◆ Exercise requirements
Retype, word for word, every line from the one holding "rev-vdW-DF2 theoretical band gap 0.0 eV" through the one holding "tetragonal HfNbMn2 (P4/mmm, no." in the entries below, both included, and only those lines.

◆ Input data
····················

Calculated properties

* Ta2Mn3Al [P4/mmm], -3.6% biaxial strain in the (110) plane: DFT (PBEsol) theoretical band gap 0.0 eV
* COTe [R3m]: r2SCAN+D3(BJ) theoretical band gap 3.1 eV
* Pb2MgSeTe2 [I4/mmm, tetragonal]: r2SCAN meta-GGA theoretical band gap 1.0 eV
* InGeP [Cm, monoclinic]: HSE06 hybrid DFT theoretical band gap 0.0 eV
* Li2YScS4 [P2/m, monoclinic], same cell size and shape as Li2YScSe4: PBE0 theoretical band gap 3.7 eV
* 2H delafossite AgAlO2, under +3.6% shear between [11-20] and [1-100]: GLLB-SC theoretical band gap 2.6 eV; vs experiment: unstrained AgAlO2 (Pna21): band gap = 2.8 eV (powder)
* PdTa2Se6 [C2/m], on the lattice of PdV2Se6: r2SCAN+D3(BJ) theoretical band gap 0.0 eV; vs experiment: unstrained PdTa2Se6 (C2/m): band gap = 0 eV (a metal, no gap)
* MoS3 [Pnma], +2.4% biaxial strain in the (001) plane, other dimensions held: B3LYP theoretical band gap 2.0 eV
* Pb3SrTa2Se9 [P-3m1]: HSE06 hybrid DFT theoretical band gap 0.8 eV
* TaNb2MoCo8 [P3m1, trigonal]: rev-vdW-DF2 theoretical band gap 0.0 eV
* wurtzite ZnSe, -2.25% [1-100] uniaxial strain, lateral dimensions fixed: HSE06 hybrid DFT theoretical band gap 2.4 eV; vs experiment: unstrained ZnSe (wurtzite, P63mc): band gap = 2.8 eV (0 K, direct)
* La4Pd3Rh [P-1, triclinic], ε_biax = -2% in the (001) plane: HSE06 hybrid DFT theoretical band gap 0.0 eV
* LaNiO3 [Imma]: PBEsol+DMFT theoretical band gap 0.0 eV; vs experiment: LaNiO3 (phase not stated): band gap = 0 eV (metallic, no gap)
* InCuGeS3 [Ama2, orthorhombic], same cell size and shape as InCuSnS3: HSE06 hybrid DFT (remark: doubtful: the result may have an error that comes from the set-up or the analysis) theoretical band gap 1.5 eV
* Nb4MoSi3C8 [P3m1, trigonal], ε_biax = +1.6% in the (0001) plane: DFT (PBEsol) theoretical band gap 0.0 eV
* VNi3 [R-3m, rhombohedral]: DFT (PBEsol) theoretical band gap 0.0 eV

tetragonal Cs2AlH5 (P4/mmm, no. 123) by PBEsol → volume per atom 19 Å^3/atom
tetragonal Sr2TiRuO6 (I4/m, no. 87), under 5 GPa by r2SCAN → electronic density of states near the Fermi level (within about 0.2 eV) 0.206 states/eV per atom, spin polarisation in the vicinity of the Fermi level -100 %, largest local spin magnetic moment μ_spin 1.238 μ_B
tetragonal HfNbMn2 (P4/mmm, no. 123) by PET-OMat-S (machine-learned potential) → E_f -0.2 eV/atom
SiSn (P-6m2), at 1 GPa by PET-OMAD-S (machine-learned potential) → lowest Γ-point phonon frequency excluding acoustic modes (imaginary reported as negative) 44.61 cm^-1, direction-averaged lattice contribution to the thermal conductivity at room temperature 32.34 W/mK, basal-plane (⊥ c) lattice thermal conductivity at room temperature 34.29 W/mK, lattice thermal conductivity κ_L along c at room temperature 28.45 W/mK, mean phonon thermal conductivity κ_ph at room temperature, excluding phonon-isotope scattering 36.44 W/mK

Computed values

Calculations on KLiCu2Br4 in I222 with CHGNet 0.3.0 (machine-learned potential) (remark: without LO-TO splitting) yield a highest Γ-point phonon frequency of 288 cm-1.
Calculated properties

Compound; Symmetry; Method; Result
SrH2BrF8; P-1; HSE06; theoretical least direct gap 2.26 eV
TiZrCSe; P-3m1; r2SCAN; "nearest neighbours (Ti–C) 2.22 Å; nearest neighbours (Zr–C) 2.31 Å; nearest neighbours (Ti–Se) 2.65 Å"
SrPt6B4; P-3m1; r2SCAN; "states at the Fermi level per eV per atom of its element (Sr 4d) 0.053; states at the Fermi level per eV per atom of its element (Pt 5d) 0.25; states at the Fermi level per eV per atom of its element (B 2p) 0.25"
RhSrSi2; P21/m; r2SCAN; "field gradient Vzz (Sr) 0.64 ×10²¹ V/m²; field gradient's asymmetry (Sr) 0.18; quadrupole coupling size (Sr) 4.74 MHz; highest NQR line (Sr) 0.789 MHz; field gradient Vzz (Rh) -5.90 ×10²¹ V/m²; field gradient's asymmetry (Rh) 0.17"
Simulation summary

Q: What does PBE give for TiW2 [Fmmm]?
A: The ρ is 14.22 g/cm^3, the mean nearest-neighbour (NN) spacing is 2.742 Å, the unit-cell edge length a is 3.175 Å, the b lattice parameter is 4.526 Å, the c lattice constant is 13.51 Å and the mean Ti-site bond distance (CN = 8) is 2.766 Å.

Task: estimate the PBE result for CaZn5O6 [P-4m2].
Answer: ρ 4.860 g/cm^3, mean nearest-neighbour (NN) spacing 2.032 Å, unit-cell edge length a 3.367 Å, c lattice constant 13.95 Å and mean Ca-site bond distance (CN = 4) 2.212 Å

Task: estimate the r2SCAN result for Mg3Zr2O7 [Cmc2_1].
Answer: ρ 4.480 g/cm^3, mean nearest-neighbour (NN) spacing 2.015 Å, unit-cell edge length a 18.67 Å, b lattice parameter 5.361 Å, c lattice constant 5.441 Å and mean Zr-site bond distance (CN = 6) 2.107 Å

Q: What does PBEsol give for ordered Sn0.5Ge0.5Se [R-3m]?
A: The ρ is 6.081 g/cm^3, the mean nearest-neighbour (NN) spacing is 2.845 Å, the unit-cell edge length a is 4.063 Å, the c lattice constant is 20.01 Å and the mean Se-site bond distance (CN = 6) is 2.880 Å.

Task: estimate the PBE result for NiAgIn [P63/mmc].
Answer: ρ 9.112 g/cm^3, mean nearest-neighbour (NN) spacing 2.703 Å, unit-cell edge length a 4.595 Å, c lattice constant 5.609 Å and mean Ag-site bond distance (CN = 11) 2.870 Å

Task: estimate the PBEsol result for Ge3N4 [I-43d].
Answer: ρ 5.766 g/cm^3, mean nearest-neighbour (NN) spacing 1.848 Å, unit-cell edge length a 6.808 Å and mean Ge-site bond distance (CN = 4) 1.848 Å
In the lab, Ge3N4 (rhombohedral, R-3) shows a density of 5.25 g/cm³ (pycnometry).

Q: What does PBE give for Ba2ZrPbO6 [P4/mmm]?
A: The ρ is 7.047 g/cm^3, the mean nearest-neighbour (NN) spacing is 2.301 Å, the unit-cell edge length a is 4.294 Å, the c lattice constant is 8.550 Å and the mean Pb-site bond distance (CN = 6) is 2.163 Å.

Task: estimate the PBE result for LaLuAl2O6 [Imm2].
Answer: ρ 7.167 g/cm^3, mean nearest-neighbour (NN) spacing 1.994 Å, unit-cell edge length a 5.338 Å, b lattice parameter 7.545 Å, c lattice constant 5.337 Å and mean Lu-site bond distance (CN = 5) 2.303 Å

Q: What does PBEsol give for KLaNbTiO6 [F-43m]?
A: The ρ is 5.604 g/cm^3, the mean nearest-neighbour (NN) spacing is 2.128 Å, the unit-cell edge length a is 7.892 Å and the mean Nb-site bond distance (CN = 6) is 1.987 Å.

Task: estimate the rev-vdW-DF2 result for Nb2Sn2S5Se3 [Cm].
Answer: ρ 4.846 g/cm^3, mean nearest-neighbour (NN) spacing 2.519 Å, unit-cell edge length a 24.33 Å, b lattice parameter 3.599 Å, c lattice constant 6.641 Å and β (conventional cell) 104.8 degrees

Q: What does PBE give for Li2MgMn3O8 [R-3m]?
A: The ρ is 3.897 g/cm^3, the mean nearest-neighbour (NN) spacing is 1.928 Å, the unit-cell edge length a is 5.770 Å, the c lattice constant is 14.68 Å and the mean Mg-site bond distance (CN = 6) is 2.067 Å.

Q: What does PBEsol give for SbNbSe4 [Cmmm]?
A: The ρ is 5.601 g/cm^3, the mean nearest-neighbour (NN) spacing is 2.590 Å, the unit-cell edge length a is 9.116 Å, the b lattice parameter is 9.186 Å, the c lattice constant is 3.756 Å and the mean Se-site bond distance (CN = 3) is 2.671 Å.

BaLa2In2S7 (Pbam), on the r2SCAN structure; G0W0 from r²SCAN, plus r²SCAN's shift by spin-orbit coupling; calculated band gap Eg 2.6 eV
monoclinic NiP2; PBE0; calculated band gap Eg 1.8 eV [experimental value: optical gap 0.73 eV (300 K, direct)]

Computed values

SnTi₃ (Pm3̄m), -0.8% biaxial strain in the (001) plane by BEEF-vdW -> frequency of the lowest Γ-point optical mode (negative values denote imaginary frequencies) 150.5 1/cm
Ba2Cd2Au4ZnAg (C222) by HSE (remark: doubtful) -> formation energy referenced to the I4̄m2 phases of BaCdAu₂Ag and BaCdAu₂Zn -13.18 meV per atom
B₂S₆SiSr (P1) by MACE-MPA-0 (machine-learned potential) -> GH 25.05 GPa, E_VRH 64.17 GPa, Hill-averaged Poisson ratio 0.281, polycrystalline longitudinal sound velocity 5.306 km/s, polycrystalline transverse sound velocity 2.930 km/s, elastic-constant Debye temperature TD 365.8 K
InRhRuSn (F4̄3m) by HISS -> frequency of the lowest Γ-point optical mode (negative values denote imaginary frequencies) 167.6 1/cm
Ga8TeSe7 (P3m1), +0.75% uniaxial strain along [11-20] by B3LYP+SOC -> calculated minimum vertical band gap 1.385 eV
AuTa (P4/mmm), on the lattice of TaPt by HSE -> calculated electronic band gap 0.00 eV
ordered Ba₀.₅Sr₀.₅F (R3̄m) by r²SCAN-L -> V/N 28.1 Å3/atom
GaIn₃P₃Sb (R3m), +3% uniaxial strain along [1-100] by GGA-PBEsol -> strain energy 6.191 meV per atom, axial stress under uniaxial loading (tensile positive) 2.572 GPa
Ba₂GaNbO₆ (Fm3̄m) by LDA -> calculated electronic band gap 3.23 eV
indium(III) arsenate (C222₁) by r²SCAN -> mass density 4.747 g/cm3, avg. NN distance rNN 1.753 angstrom, length of lattice vector a 6.028 angstrom, b-axis lattice constant 7.405 angstrom, unit-cell parameter c 7.955 angstrom, mean In–neighbor distance (4 nearest neighbors) 2.072 angstrom
Al₃As₄In₃N₂ (P3m1) by r²SCAN -> enthalpy of formation -0.33 eV/atom
GeK₂MgTe₄ (I4̄2m) by r²SCAN -> V/N 33.6 Å3/atom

cobalt gallium selenide (CoGa2Se4) (I-42m, No. 121), -1.5% equibiaxial strain in (001) by HSE → volume per atom 24 Å³ per atom
Mg3Te2S (Cm, No. 8) by LDA → theoretical VBM–CBM gap 1.5 eV
Mg3Nd (Fm-3m) by SevenNet-0 (machine-learned potential) → heat of formation -0.1 eV per atom
barium tungsten fluoride (BaWF6) (R-3m, No. 166), keeping the BaPbF6 lattice by B3LYP (remark: doubtful: a missing or small moment may come from starting with too little spin, or none) → theoretical lowest direct bandgap 1.805 eV
ordered Mg0.75Zn0.25O (Pm-3m, No. 221), external pressure of 10 GPa by GGA-PBEsol → theoretical VBM–CBM gap 2.5 eV
calcium tin titanium oxide (CaSnTi2O6) (Amm2, No. 38) by HSE → theoretical lowest direct bandgap 2.829 eV
manganese silver gold sulfide (MnAg2AuS4) (I-42m, No. 121) by LDA (remark: doubtful: it includes the strain energy of another functional's geometry) → heat of formation -0.2 eV per atom
sodium copper iodide (Na4CuI5) (Immm, No. 71) by r²SCAN → lowest zone-centre optic mode frequency (negative when imaginary) -81.66 cm^-1
Bi4SOSe2Cl4 (Cm, No. 8), +3% [001] uniaxial strain by rVV10 → volume per atom 27 Å³ per atom
Mg2CoAl3 (P63/mmc) by r²SCAN → density of electronic states g(E) within roughly 0.4 eV on either side of the Fermi level 0.482 states/eV per atom
pyrochlore Lu2Ti2O7 (Fd-3m, No. 227), -0.5% [001] uniaxial strain by GGA-PBEsol → volume per atom 11 Å³ per atom
Ga3AlP4 (I-42m) by r²SCAN → volume per atom 20 Å³ per atom
Se (C2/m, No. 12), external pressure of 3 GPa by HSE06+D3(BJ) → theoretical VBM–CBM gap 0.0 eV [measured: Se (hexagonal tellurium structure) at ambient pressure: band gap = 1.8 eV (298 K)]
VCr3Se5S (P1, No. 1) by HISS → net spin moment 1.1 μ_B/atom
silver aluminum sulfide (AgAlS2) (P3m1, No. 156), -0.5% equibiaxial strain in (10-10) by r²SCAN (remark: without LO-TO splitting) → top zone-centre optical mode 447 cm^-1
RuRh4Ti5 (P4/mmm) by HSEsol → theoretical VBM–CBM gap 0.0 eV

Simulation summary

Crystal	Space group	expt.	Theory	Result
Na2HBO2	Cmcm	-	r²SCAN shifted to the HSE06 gap	refractive index at 589 nm (along a) 1.59; refractive index at 589 nm (along b) 1.60; refractive index at 589 nm (along c) 1.52
BiPdCe	F$\bar{4}$3m	-	r²SCAN+rVV10	bulk modulus 81 GPa
SnZn$_2$Rh$_4$Zr	P4/mmm	-	DFT-r2SCAN	states at the Fermi level per eV per atom of its element (Zr 4d) 0.16; states at the Fermi level per eV per atom of its element (Rh 4d) 0.20; states at the Fermi level per eV per atom of its element (Zn 3d) 0.004; states at the Fermi level per eV per atom of its element (Sn 5s) 0.034; states at the Fermi level per eV per atom of its element (Sn 5p) 0.18
UNa$_3$I$_2$Br$_6$	C2/m	-	r²SCAN+U shifted to the HSE06 gap	refractive index at long wavelengths 2.02; electronic permittivity 4.10; refractive index at 589 nm 1.92; birefringence at long wavelengths 0.120; birefringence at 589 nm 0.825; onset of direct absorption at 1 per μm 1.61 eV
La$_4$PTeS$_2$	P2/m	-	r²SCAN+rVV10	bulk modulus 76 GPa
CuPd$_3$Ca$_2$As$_4$	P$\bar{4}$m2	-	DFT-r2SCAN	plasma frequency 4.03 eV; rms Fermi velocity 6.21 ×10⁵ m/s; resistivity times mean free path 19.8 ×10⁻¹⁶ Ω m²; lowest plasma frequency 3.12 eV; highest plasma frequency 4.41 eV; resistivity times mean free path along best axis 16.3 ×10⁻¹⁶ Ω m²
Mn$_4$PbS$_8$	R$\bar{3}$m	-	DFT-r2SCAN	net moment 1.08 μB/atom
Ga$_2$Pd$_4$La$_2$Ca	C2/m	-	DFT-r2SCAN	permittivity at 633 nm (ε1) -5.2; permittivity at 633 nm (ε2) 13
ZnBiAg$_2$F$_8$	P2/m	-	DFT-r2SCAN	bulk modulus 35 GPa
Ga$_2$Bi$_2$Cs$_2$O$_7$	P$\bar{3}$m1	-	DFT-r2SCAN	mean electron mass 0.88 m_e
Na2CrZr2Se6	C2/m	-	DFT-r2SCAN	Neel temperature 11 K; mean field temperature 19 K; Curie Weiss temperature 0.58 K
Sb$_2$Se$_3$ (antimony selenide)	R$\bar{3}$c	Sb2Se3 (Pnma): refractive index = 4.939 (at 800 nm, crystalline state, ellipsometry), refractive index = 4.05 (at 1550 nm, crystalline state, ellipsometry)	r²SCAN+rVV10 shifted to the HSE06 gap	refractive index at 589 nm (across c) 5.14; refractive index at 589 nm (along c) 5.39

····················

◆ Written solution
* TaNb2MoCo8 [P3m1, trigonal]: rev-vdW-DF2 theoretical band gap 0.0 eV
* wurtzite ZnSe, -2.25% [1-100] uniaxial strain, lateral dimensions fixed: HSE06 hybrid DFT theoretical band gap 2.4 eV; vs experiment: unstrained ZnSe (wurtzite, P63mc): band gap = 2.8 eV (0 K, direct)
* La4Pd3Rh [P-1, triclinic], ε_biax = -2% in the (001) plane: HSE06 hybrid DFT theoretical band gap 0.0 eV
* LaNiO3 [Imma]: PBEsol+DMFT theoretical band gap 0.0 eV; vs experiment: LaNiO3 (phase not stated): band gap = 0 eV (metallic, no gap)
* InCuGeS3 [Ama2, orthorhombic], same cell size and shape as InCuSnS3: HSE06 hybrid DFT (remark: doubtful: the result may have an error that comes from the set-up or the analysis) theoretical band gap 1.5 eV
* Nb4MoSi3C8 [P3m1, trigonal], ε_biax = +1.6% in the (0001) plane: DFT (PBEsol) theoretical band gap 0.0 eV
* VNi3 [R-3m, rhombohedral]: DFT (PBEsol) theoretical band gap 0.0 eV

tetragonal Cs2AlH5 (P4/mmm, no. 123) by PBEsol → volume per atom 19 Å^3/atom
tetragonal Sr2TiRuO6 (I4/m, no. 87), under 5 GPa by r2SCAN → electronic density of states near the Fermi level (within about 0.2 eV) 0.206 states/eV per atom, spin polarisation in the vicinity of the Fermi level -100 %, largest local spin magnetic moment μ_spin 1.238 μ_B
tetragonal HfNbMn2 (P4/mmm, no. 123) by PET-OMat-S (machine-learned potential) → E_f -0.2 eV/atom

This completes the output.